In the uncharted territory of social media we find a variety of inhabitants. Bloggers, tweeters, virtual lifers … and of course trolls. The troll’s sole purpose on the net is to abuse and argue with others, and to cause emotional upset wherever they can. Many celebrities have their own personal trolls, and wherever women’s issues are mentioned, or politics or race or religion or human rights or refugees – there too trolls convene. The perceived anonymity of the online world means verbal bullying and cruelty seem to them to be acceptable, even justifiable.
Judaism is deeply aware of the power of words, teaching that the world is created by speech.
There is a Chassidic story about a man who gossips about his rabbi, who, realising the wickedness of this behaviour goes to the rabbi to apologise, offering to make amends for the rumours he has spread.
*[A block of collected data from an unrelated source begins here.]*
the reaction TaCl2* + H* → TaCl* + HCl* on N-terminated ε-TaN(10-11) by harmonic transition-state theory on optB88-vdW//rev-vdW-DF2 (remark: the same calculation in rev-vdW-DF2 missed its lab check on barriers; freeing the products takes more than this barrier; probably too high; only an estimate, as no saddle converged; a reactant or product has no intact minimum) -> log10 of the forward rate constant in s⁻¹ at 200 °C, per site at unit coverages -15.9, log10 of the forward rate constant in s⁻¹ at 300 °C, per site at unit coverages -10.4, log10 of the forward rate constant in s⁻¹ at 400 °C, per site at unit coverages -6.5
elementary step Si2H6(ads) + Cl(ads) → SiH3SiH2(ads) + HCl(ads) on tetragonal MoSi2(112) with Si termination by harmonic transition-state theory on rev-vdW-DF2 (remark: this method missed its lab check on barriers) -> log10 of the forward rate constant in s⁻¹ at 200 °C, per site at unit coverages -2.0, log10 of the forward rate constant in s⁻¹ at 300 °C, per site at unit coverages 0.5, log10 of the forward rate constant in s⁻¹ at 400 °C, per site at unit coverages 2.2, log10 of the backward rate constant in site⁻¹ s⁻¹ at 300 °C and unit coverages 5.2
H2O* + I* → HI* + OH* step on the (111) surface of Mo by harmonic transition-state theory on optB88-vdW//rev-vdW-DF2 (remark: the same calculation in rev-vdW-DF2 missed its lab check on barriers) -> log10 of the forward rate constant in s⁻¹ at 200 °C, per site at unit coverages -2.2, log10 of the forward rate constant in s⁻¹ at 300 °C, per site at unit coverages 0.3, log10 of the forward rate constant in s⁻¹ at 400 °C, per site at unit coverages 2.1, log10 of the backward rate constant in site⁻¹ s⁻¹ at 300 °C and unit coverages 11.8
H loss from cyclo[CH(O)CH2CH2CHCHCH]* to the surface, giving cyclo[CH(O)CH2CHCHCHCH]* + H*, on Rh(111) by harmonic transition-state theory on optB88-vdW//rev-vdW-DF2 (remark: the same calculation in rev-vdW-DF2 missed its lab check on barriers) -> log10(k1/s⁻¹), forward step, T = 200 °C 7.7, log10(k1/s⁻¹), forward step, T = 300 °C 8.6, log10(k1/s⁻¹), forward step, T = 400 °C 9.3, log10 of the backward rate constant in site⁻¹ s⁻¹ at 300 °C and unit coverages 7.1
breakdown of Ir(CH2CHCH)(CO)3 already adsorbed on iridium (111) into Ir(CO)3* and CH2CHCH* by harmonic transition-state theory on r2SCAN+rVV10//rev-vdW-DF2 (remark: the same calculation in rev-vdW-DF2 missed its lab check on barriers) -> log10(k1/s⁻¹), forward step, T = 200 °C 13.0, log10(k1/s⁻¹), forward step, T = 300 °C 13.1, log10(k1/s⁻¹), forward step, T = 400 °C 13.1, log10 of the backward rate constant in site⁻¹ s⁻¹ at 300 °C and unit coverages 7.2
the reaction Co(acac)* → Co* + acac* on Co/Si-terminated CoSi(100), acac: acetylacetonate by harmonic transition-state theory on r2SCAN+rVV10//rev-vdW-DF2 (remark: the same calculation in rev-vdW-DF2 missed its lab check on barriers; the energy of spin polarization is rev-vdW-DF2's; the saddle has no imaginary mode on a rigid slab; may be too high, as its change with spin is borrowed; the barrier may be too low, as DFT didn't follow the whole path; a much lower path may exist; the slab's lower magnetic state isn't used) -> log10(k1/s⁻¹), forward step, T = 200 °C -4.3, log10(k1/s⁻¹), forward step, T = 300 °C -1.0, log10(k1/s⁻¹), forward step, T = 400 °C 1.4, log10 of the backward rate constant in site⁻¹ s⁻¹ at 300 °C and unit coverages 4.1
HfHCl* dissociation to HfCl* + H* on the HfN(100) surface exposing both Hf and N by harmonic transition-state theory on r2SCAN+rVV10//rev-vdW-DF2 (remark: the same calculation in rev-vdW-DF2 missed its lab check on barriers) -> log10(k1/s⁻¹), forward step, T = 200 °C -0.4, log10(k1/s⁻¹), forward step, T = 300 °C 2.0, log10(k1/s⁻¹), forward step, T = 400 °C 3.7
SiH3Br* → SiH3* + Br* on W(110) by harmonic transition-state theory on r2SCAN+rVV10//rev-vdW-DF2 (remark: the same calculation in rev-vdW-DF2 missed its lab check on barriers; it probably has a faster way to split; the saddle is mainly another motion than the bond's breaking; further bonds break past the saddle) -> log10(k1/s⁻¹), forward step, T = 200 °C 11.9, log10(k1/s⁻¹), forward step, T = 300 °C 12.2, log10(k1/s⁻¹), forward step, T = 400 °C 12.4, log10 of the backward rate constant in site⁻¹ s⁻¹ at 300 °C and unit coverages 2.9, log10 γ at 300 °C, γ = reaction probability per gas-surface collision 0.0
the reaction cyclo[C(CH2CH3)CHCH(O)CHCH]* → cyclo[C(CHCH3)CHCH(O)CHCH]* + H* on Ru(10-11) by harmonic transition-state theory on RPBE//rev-vdW-DF2 -> log10(k1/s⁻¹), forward step, T = 200 °C 11.1, log10(k1/s⁻¹), forward step, T = 300 °C 11.3, log10(k1/s⁻¹), forward step, T = 400 °C 11.5, log10 of the backward rate constant in site⁻¹ s⁻¹ at 300 °C and unit coverages 7.4
the reaction OSiO* → SiO* + O* on Ni-terminated δ-Ni2Si(100) (axes b < a < c) by harmonic transition-state theory on r2SCAN+rVV10//rev-vdW-DF2 (remark: the same calculation in rev-vdW-DF2 missed its lab check on barriers) -> log10(k1/s⁻¹), forward step, T = 200 °C 5.3, log10(k1/s⁻¹), forward step, T = 300 °C 6.6, log10(k1/s⁻¹), forward step, T = 400 °C 7.6, log10 of the backward rate constant in site⁻¹ s⁻¹ at 300 °C and unit coverages 9.6
elementary step SiH2SiH2* → 2SiH2* on silicon-terminated IrSi(011) (indexed with b < a < c) by harmonic transition-state theory on optB88-vdW//rev-vdW-DF2 (remark: the same calculation in rev-vdW-DF2 missed its lab check on barriers; an adsorbate has partly split; a pose with a barely broken bond is lower) -> log10(k1/s⁻¹), forward step, T = 200 °C 7.0, log10(k1/s⁻¹), forward step, T = 300 °C 8.0, log10(k1/s⁻¹), forward step, T = 400 °C 8.7
scission of chemisorbed C2H5 into adsorbed CH3 and adsorbed CH2 on CsCl-type RuSi(110) with Ru/Si termination by harmonic transition-state theory on r2SCAN+rVV10//rev-vdW-DF2 (remark: the same calculation in rev-vdW-DF2 missed its lab check on barriers) -> log10(k1/s⁻¹), forward step, T = 200 °C -4.8, log10(k1/s⁻¹), forward step, T = 300 °C -1.8, log10(k1/s⁻¹), forward step, T = 400 °C 0.4, log10 of the backward rate constant in site⁻¹ s⁻¹ at 300 °C and unit coverages 2.2
the reaction CH3CCH* → CH2CCH* + H* on Si-terminated PtSi(011) (axes b < a < c) by harmonic transition-state theory on r2SCAN+rVV10//rev-vdW-DF2 (remark: the same calculation in rev-vdW-DF2 missed its lab check on barriers; no saddle, as the path falls straight to the products) -> log10(k1/s⁻¹), forward step, T = 200 °C -1.4, log10(k1/s⁻¹), forward step, T = 300 °C 1.2, log10(k1/s⁻¹), forward step, T = 400 °C 3.0, log10 of the backward rate constant in site⁻¹ s⁻¹ at 300 °C and unit coverages 3.1, log10 γ at 300 °C, γ = reaction probability per gas-surface collision 0.0
the reaction SiHN(C(CH3)(NCH(CH3)2))(CH(CH3)2)* → iPr-amd* + SiH* on Ni/Si-terminated NiSi(111), iPr-amd: N,N'-diisopropylacetamidinate by harmonic transition-state theory on optB88-vdW//rev-vdW-DF2 (remark: the same calculation in rev-vdW-DF2 missed its lab check on barriers; the surface itself rearranges; the saddle has no imaginary mode on a rigid slab) -> log10(k1/s⁻¹), forward step, T = 200 °C 7.4, log10(k1/s⁻¹), forward step, T = 300 °C 8.2, log10(k1/s⁻¹), forward step, T = 400 °C 8.8
dissociation of adsorbed Al(C2H5)Cl into Al(C2H5)* and Cl* on Al-terminated Al3Ti(110) by harmonic transition-state theory on optB88-vdW//rev-vdW-DF2 (remark: the same calculation in rev-vdW-DF2 missed its lab check on barriers) -> log10(k1/s⁻¹), forward step, T = 200 °C 10.2, log10(k1/s⁻¹), forward step, T = 300 °C 10.7, log10(k1/s⁻¹), forward step, T = 400 °C 11.0, log10 of the backward rate constant in site⁻¹ s⁻¹ at 300 °C and unit coverages 12.6
Al(N(CH3)2)(acac)* decomposition to Al(N(CH3)2)* + acac* over IrAl(110) (Al/Ir-terminated), acac: acetylacetonate by harmonic transition-state theory on RPBE//rev-vdW-DF2 (remark: the saddle has no imaginary mode on a rigid slab; the surface itself rearranges; a much lower path may exist; DFT didn't follow the whole path) -> log10(k1/s⁻¹), forward step, T = 200 °C -11.2, log10(k1/s⁻¹), forward step, T = 300 °C -7.2, log10(k1/s⁻¹), forward step, T = 400 °C -4.4, log10 of the backward rate constant in site⁻¹ s⁻¹ at 300 °C and unit coverages 4.2
the reaction MoOBr* → MoO* + Br* on Mo/N-terminated β-Mo2N(001) by harmonic transition-state theory on r2SCAN+rVV10//rev-vdW-DF2 (remark: the same calculation in rev-vdW-DF2 missed its lab check on barriers; the saddle has no imaginary mode on a rigid slab) -> log10(k1/s⁻¹), forward step, T = 200 °C 4.0, log10(k1/s⁻¹), forward step, T = 300 °C 5.6, log10(k1/s⁻¹), forward step, T = 400 °C 6.6, log10 of the backward rate constant in site⁻¹ s⁻¹ at 300 °C and unit coverages 11.9
CHNCH* dissociation into HCN* and CH* on the Al/Co-terminated CoAl(110) surface by harmonic transition-state theory on r2SCAN+rVV10//rev-vdW-DF2 (remark: the same calculation in rev-vdW-DF2 missed its lab check on barriers; the energy of spin polarization is rev-vdW-DF2's; the slab's lower magnetic state isn't used) -> log10(k1/s⁻¹), forward step, T = 200 °C 9.2, log10(k1/s⁻¹), forward step, T = 300 °C 10.0, log10(k1/s⁻¹), forward step, T = 400 °C 10.5, log10 of the backward rate constant in site⁻¹ s⁻¹ at 300 °C and unit coverages -4.9
the reaction SiO* → O* + Si* on Si-terminated Mo5Si3(110) by harmonic transition-state theory on RPBE//rev-vdW-DF2 -> log10(k1/s⁻¹), forward step, T = 200 °C 9.6, log10(k1/s⁻¹), forward step, T = 300 °C 10.1, log10(k1/s⁻¹), forward step, T = 400 °C 10.6, log10 of the backward rate constant in site⁻¹ s⁻¹ at 300 °C and unit coverages 7.8, log10 γ at 300 °C, γ = reaction probability per gas-surface collision 0.0
the reaction AlF3* → AlF2* + F* on Al-terminated γ-TiAl(110) by harmonic transition-state theory on optB88-vdW//rev-vdW-DF2 (remark: the same calculation in rev-vdW-DF2 missed its lab check on barriers) -> log10(k1/s⁻¹), forward step, T = 200 °C 5.6, log10(k1/s⁻¹), forward step, T = 300 °C 6.9, log10(k1/s⁻¹), forward step, T = 400 °C 7.9, log10 of the backward rate constant in site⁻¹ s⁻¹ at 300 °C and unit coverages 10.9, log10 γ at 300 °C, γ = reaction probability per gas-surface collision 0.0
dissociation of Co(cyclo[C(CHCH3)CHCHCHCH])* into Co* and cyclo[C(CHCH3)CHCHCHCH]* on the Si-terminated CoSi2(111) surface by harmonic transition-state theory on RPBE//rev-vdW-DF2 (remark: the program warned about an electronic state) -> log10(k1/s⁻¹), forward step, T = 200 °C -1.9, log10(k1/s⁻¹), forward step, T = 300 °C 0.7, log10(k1/s⁻¹), forward step, T = 400 °C 2.5, log10 of the backward rate constant in site⁻¹ s⁻¹ at 300 °C and unit coverages 8.4
dissociation of BH2N(C(CH3)(NCH(CH3)2))(CH(CH3)2)* into iPr-amd* and BH2* on the Cu(111) surface, iPr-amd: N,N'-diisopropylacetamidinate by harmonic transition-state theory on rev-vdW-DF2 (remark: this method missed its lab check on barriers) -> log10(k1/s⁻¹), forward step, T = 200 °C 1.0, log10(k1/s⁻¹), forward step, T = 300 °C 3.1, log10(k1/s⁻¹), forward step, T = 400 °C 4.6, log10 of the backward rate constant in site⁻¹ s⁻¹ at 300 °C and unit coverages 10.9, log10 γ at 300 °C, γ = reaction probability per gas-surface collision -7.8
elementary step Al(CH3CH(CH2)CH3)3Cl* + RuCl3* → Al(CH3CH(CH2)CH3)2Cl* + Ru(CH3CH(CH2)CH3)Cl3* on the Al termination of RuAl(100) by harmonic transition-state theory on rev-vdW-DF2 (remark: this method missed its lab check on barriers; a bond is so stretched that an adsorbate may be little more than its pieces; the barrier may be far too high, as the path may not begin at the reactant's lowest pose; only an estimate, as no saddle converged) -> log10 of the forward rate constant in s⁻¹ at 200 °C, per site at unit coverages 2.0, log10 of the forward rate constant in s⁻¹ at 300 °C, per site at unit coverages 3.7, log10 of the forward rate constant in s⁻¹ at 400 °C, per site at unit coverages 4.9
the reaction AlBr* + H* → Al* + HBr* on Al/Sc-terminated Al3Sc(111) by harmonic transition-state theory on r2SCAN+rVV10//rev-vdW-DF2 (remark: the same calculation in rev-vdW-DF2 missed its lab check on barriers; only an estimate, as no saddle converged) -> log10 of the forward rate constant in s⁻¹ at 200 °C, per site at unit coverages -6.6, log10 of the forward rate constant in s⁻¹ at 300 °C, per site at unit coverages -2.9, log10 of the forward rate constant in s⁻¹ at 400 °C, per site at unit coverages -0.3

The rabbi instructs him to take a feather bolster, cut it open and scatter the contents to the winds, and so he does. When he returned, the rabbi said “now, go and gather up all the feathers”. The man protested that this was impossible, and the rabbi told him, “like the feathers you cast to the winds, the words you spoke can never be recalled, and the damage done can never be undone”.
Like this man, the internet trolls surely cannot imagine the damage that they do, and even deleting the posts will not remove the pain they inflicted.
God said to the tongue “you are kept guarded inside the body, and not only that but I surrounded you with two walls, one of bone (the teeth) and one of flesh (the lips)”
Speaking negatively of others is easily done, and may give us a momentary sense of self esteem. But the cost to our souls is real and the cost to others – both the individual who is demeaned or trolled in social media posts and to civic society and civil discourse – that is real too.
In mythology light destroys trolls, and in Judaism there is an awareness that the light shines on us wherever we are, even in the anonymous depths of the internet. The Rabbis tell us if we remember three things we won’t come into the power of sin: That there is an eye that sees, an ear that hears, and that everything is recorded in a book.